OF TIME AND TIDE LOST



It was in 1992. I was on my way to Dakar, Senegal, as Editor, Business Magazine, to deliver our then very rich editorial and advertorial gem of a publication: The African Development Bank Annual Meetings Special Report.

I had missed the Nigeria Airways straight flight from Lagos to Dakar. The other option was Ghana Airways which meant a hop, step and jump trip from Lagos to Accra, then to Banjul where the flight terminated. Then I had to change aircraft to small propeller jet finally to Dakar. After the meetings, I was to return same route.
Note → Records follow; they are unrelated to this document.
Zn -1.484 -0.001 5.056
F -10.319 1.452 5.336
F -10.422 4.465 5.28
F -2.934 -1.357 5.391
F -9.842 -1.599 5.511
F -2.859 1.526 5.502
In -4.703 3.134 5.468
In -6.437 0.354 5.632
F -2.995 4.537 5.592
In -6.584 5.703 5.651
F -8.602 3.049 6.703
F -8.406 5.994 6.931
F -8.24 -3.101 7.013
F -1.215 -0.074 7.031
F -8.222 0.141 7.057
Zn -9.869 4.576 7.225
Zn -9.788 1.476 7.291
Zn -2.637 -1.567 7.359
Zn -9.337 -1.461 7.469
Zn -2.385 1.539 7.491
F -4.005 -3.001 7.607
F -3.835 3.059 7.618
F -3.805 0.058 7.812
F -11.065 3.016 7.819
In -5.987 -3.186 9.036
In 1.233 -0.382 9.152
F -9.329 1.599 9.238
In -5.916 3.367 9.187
F -9.372 4.562 9.234
F -9.007 -1.621 9.424
F -2.264 -1.546 9.358
F -2.172 1.406 9.452
Zn -3.592 0.016 9.81
Zn -10.624 3.007 9.799
F -4.919 -1.424 10.273
F -4.853 1.569 10.275
F -11.909 4.405 10.387
In -1.153 -3.084 10.523
F -4.507 4.624 10.457
In -7.954 0.226 10.646
F -3.215 -0.015 11.815
F -10.043 3.081 11.774
F -3.035 -2.989 11.901
F -9.906 -0.018 12.124
Zn -4.498 -1.575 12.224
Zn -4.258 -4.513 12.389
Zn -11.146 1.498 12.441
F -5.702 -3.122 12.648
F -5.763 0.006 12.695
F -12.487 2.992 12.92
F -10.695 1.601 14.381

F in place of one Zn atom (F41In10Zn14, charge -3), relaxed in r2SCAN+rVV10:
65
Lattice="-8.8305 -3.0336 4.899 3.6526 -3.0336 9.9644 -7.1046 9.1008 -0.0555" pbc="T T T"
F -2.087 1.734 0.529
In -4.812 6.221 0.864
F 0.045 0.002 1.892
F -6.723 3.061 2.018
Zn -8.18 7.533 2.053
Zn -1.135 1.523 2.235
F -6.817 6.071 2.306
Zn -8.109 4.567 2.408
F -9.472 5.976 2.538
F -2.44 0.003 2.879
F -2.359 3.086 2.969
In -11.628 6.372 3.865
F -0.713 -1.513 4.268
F -0.593 1.423 4.28
F -7.718 4.496 4.415
F -7.681 1.634 4.49
F -7.189 -1.43 4.59
In -4.201 3.345 4.584
Zn -1.91 -0.027 4.816
Zn -9.073 3.061 4.898
F -3.135 1.443 5.406
F -10.38 1.634 5.448
In -6.458 6.19 5.4
F -10.294 4.51 5.495
F -3.157 -1.376 5.62
In -6.472 0.186 5.933
F -1.308 0.03 6.807
F -8.62 -0.021 6.921
F -8.533 2.961 6.866
F -8.309 6.066 6.977
Zn -9.876 1.471 7.428
Zn -2.593 1.55 7.389
F -3.886 3.06 7.405
Zn -9.653 4.601 7.389
Zn -2.504 -1.542 7.456
F -3.829 -3.021 7.937
F -3.812 0.011 7.971
F -10.948 3.094 8.042
In -5.801 2.954 8.864
In -5.782 -3.158 9.244
F -1.999 1.386 9.328
F -9.134 1.536 9.328
F -8.978 4.409 9.274
F -1.97 -1.376 9.358
F -2.974 3.865 9.705
Zn -3.306 -0.009 9.952
Zn -10.304 3.092 10.011
F -4.614 -1.505 10.448
F -4.688 1.4 10.372
F -5.621 4.632 10.384
In -8.15 -0.23 10.54
F -11.581 4.609 10.497
F -11.58 1.675 10.567
In -0.659 -3.041 10.879
F -10.053 -0.095 11.887
F -9.832 3.167 11.935
F -2.907 -2.982 12.327
Zn -4.274 -1.588 12.454
Zn -4.162 -4.54 12.683
F -5.591 -3.077 12.772
F -5.66 -0.076 12.838
Zn -11.159 1.472 12.798
F -12.376 2.995 12.849
In -7.758 -2.827 13.804
F -9.404 1.491 13.889

F in place of one In atom (F41In9Zn15, charge -2), loosely relaxed in r2SCAN+rVV10:
65
Lattice="-8.8305 -3.0336 4.899 3.6526 -3.0336 9.9644 -7.1046 9.1008 -0.0555" pbc="T T T"
F -1.156 1.474 0.438
In -4.711 5.836 0.627
F -6.663 6.101 1.959
Zn -7.932 4.601 2.418
Zn -8.012 7.546 2.373
F -9.321 6.06 2.724
F -2.16 0.06 2.826
F -9.122 3.011 2.991
In -4.136 3.251 3.903
In -11.276 5.775 4.135
F -7.342 -1.745 4.344
F -7.184 1.623 4.32
F -7.256 4.488 4.267
F -0.531 -1.395 4.388
Zn -1.877 0.045 4.845
Zn -8.447 3.072 4.943
F -3.208 -1.419 5.258
F -3.21 1.51 5.318
F -9.825 4.489 5.349
F -9.74 1.595 5.441
F -2.898 4.558 5.37
In -6.233 -0.108 5.659
In -6.121 6.779 5.918
F -8.402 -3.074 6.868
F -1.646 -0.006 6.869
F -8.182 3.13 6.95
F -8.176 -0.057 7.095
F -8.358 6.268 7.133
F -1.339 2.868 7.184
F -3.991 -3.147 7.332
Zn -2.865 -1.577 7.29
Zn -9.608 -1.461 7.313
Zn -2.842 1.565 7.337
Zn -9.579 4.667 7.346
Zn -9.441 1.502 7.423
F -10.877 0.066 7.603
F -4.059 3.119 7.61
F -4.154 0.024 7.808
F -10.765 3.049 7.794
F -3.762 6.02 7.886
In -6.047 3.091 9.08
F -9.315 -1.617 9.296
F -2.489 -1.475 9.284
F -2.456 1.417 9.328
F -9.054 1.703 9.332
F -9.147 4.6 9.325
Zn -3.809 -0.043 9.812
Zn -10.422 3.056 9.823
F -11.749 4.377 10.411
F -4.806 4.655 10.378
In -1.008 -2.741 10.51
F -4.954 1.48 10.459
F -5.011 -1.406 10.554
In -7.786 -0.784 10.931
F -7.77 -3.077 11.456
F -3.058 0.007 11.748
F -10.039 2.948 11.858
F -2.854 -3.03 12.012
Zn -11.35 1.426 12.245
Zn -4.193 -4.539 12.348
Zn -4.235 -1.583 12.368
F -5.431 -3.073 12.977
In -7.54 -2.879 14.04
F -11.003 1.436 14.267
Zn -12.217 2.973 14.77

But there was no immediate flight from Dakar to Banjul. So I had to go by road to the SeneGambia border in a loaded, creaky Peugeot car. The smells in the car was at best exotic even if overwhelming: Of fresh produce overloaded in the boot, loud, excited spew of conversation in language I did not understand along with the chewing and spitting of red beetroot out the windows on the mostly untarred, dusty road.


Then there were also stops for prayers, being Muslims, when we got to what seemed like oases in the dry, very hot, desert like landscape on which we were traveling.

Finally we got to the border. Several stamps by the customs Gerdames, the most I had seen on any border, ate away precious pages of my international passport. Then viola! The great River Senegal.


We got loaded on to a large ferry, both passengers and vehicles, and sailed languidly across the broad, lovely splashing waters of the river with its cool sweet breeze breaking clean oxygen on our faces.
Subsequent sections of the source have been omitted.